Compagnie Maguy Marin in Maguy Marin’s Umwelt. Photo by Ganet.



When the iconoclastic French choreographer Maguy Marin premiered her Umwelt in 2004 at the Toboggan, on the outskirts of Lyon, the audience reportedly stormed the stage—in protest, it would seem. A subsequent showing in Paris elicited a duel of boos and bravos from the people who hadn’t already walked out. These facts alone would have lured dance aficionados to New York’s Joyce Theater, where it played June 17-22, but the piece is more than a bid for notoriety.

Umwelt (which I’d translate as All Around the World) consists of 60 unbroken minutes of now-you-see-it-now-you-don’t activity, with the addition of now-you-see-double. A smoky row of wide, squat slats stretches horizontally across the stage, just enough room between them to reveal a single body framed in a couple of inches of air space. The dancers travel longitudinally behind this slatted row, backed by a mirrored row of similar panels, which reflects the side of the moving figures that is turned away from us. When the nine performers (some trained dancers, some not) pass through the narrow openings between the second row of slats, they vanish into an upstage Nowhere. Repetition being one of Marin’s chief tools here, they will be back. Often.

Wind machines blowing full-blast from the wings make hair, fabric, and the leafy branches of a tree one man carries (yard work? Birnam forest come to Dunsinane?) alive with motion. And the slats themselves quiver violently from time to time, adding yet more animation to the scene.

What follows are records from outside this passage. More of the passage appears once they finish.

Within r2SCAN+rVV10, Ag₂SnTeSe₂ (Cmc2₁) is found to have a volume per atom of 29.2 Å³/atom.
Tm₄NiAl (F4̄3m) was studied in r2SCAN, where its volume per atom equals 23.5 Å³/atom.
CaPd₂Si (Pnma) was studied in r2SCAN, where its volume per atom equals 17.6 Å³/atom.
Within r2SCAN, Pd2Tl (Pnma) is found to have a volume per atom of 17.4 Å³/atom.
monoclinic BaBiO₃ (C2/m) was studied in r2SCAN+rVV10, where its volume per atom equals 16.4 Å³/atom. Experimentally, it has a volume of 16.42 Å³/atom (diffraction).
Within r2SCAN, Rb₂Mg₅Ga₃ (I4/mmm) is found to have a volume per atom of 27.5 Å³/atom.
BiCuTe₂ (Pnma) was studied in r2SCAN+rVV10, where its volume per atom equals 29.7 Å³/atom.
Hf2ZrN4 (Cmcm) was studied in r2SCAN+rVV10, where its volume per atom equals 11.9 Å³/atom.
Within r2SCAN, Co6Ge2B (Amm2) is found to have a volume per atom of 10.7 Å³/atom.
La₂SbS₅ (P1̄) was studied in r2SCAN, where its volume per atom equals 26.0 Å³/atom.
VW2Mo2 (C2/m) was studied in r2SCAN, where its volume per atom equals 15.3 Å³/atom.
Within r2SCAN, K₂SiAs₂ (Ibam) is found to have a volume per atom of 29.6 Å³/atom.
Ba₂Al₃Ge (Pmm2) was studied in r2SCAN, where its volume per atom equals 30.1 Å³/atom.
BaZnF₄ (Cmc2₁) was studied in r2SCAN+rVV10, where its volume per atom equals 14.5 Å³/atom. Measurements on it find a volume of 14.79 Å³/atom (10 K, diffraction).
Within r2SCAN, ScPtIn (P6̄2m) is found to have a volume per atom of 19.4 Å³/atom.
Within r2SCAN+rVV10, zinc-blende CdTe (F-43m) is found to have a volume per atom of 34.6 Å³/atom. Measurements on it find a volume of 34.01 Å³/atom (diffraction).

Accumulating detritus on the floor (a fetish of our old friend Pina Bausch) enhances the reality of the action, which consists of tiny, volatile slices of life—movement bytes, you might say, from our ordinary doings. Commentators claim that Marin, inspired by Samuel Beckett, considers the actions banal and underlines that quality by reiterating them obsessively. I suspect she has a trick card up her sleeve. They certainly don’t look banal to me; I think they take on an epic radiance. I’d guess that Marin is observing the everyday world and saying “Wow! Just look at that!” Evidence: The costumes are striking—not just the polyesterish evening gowns whirling like cyclones of color and the subtly patterned Japanese kimonos in brilliant hues that almost obliterate the body, but even the commonplace work clothes. Surely Marin is asking us to join her in seeing the most pedestrian sights and motions, even ugliness of intent, as something worthy of wonder.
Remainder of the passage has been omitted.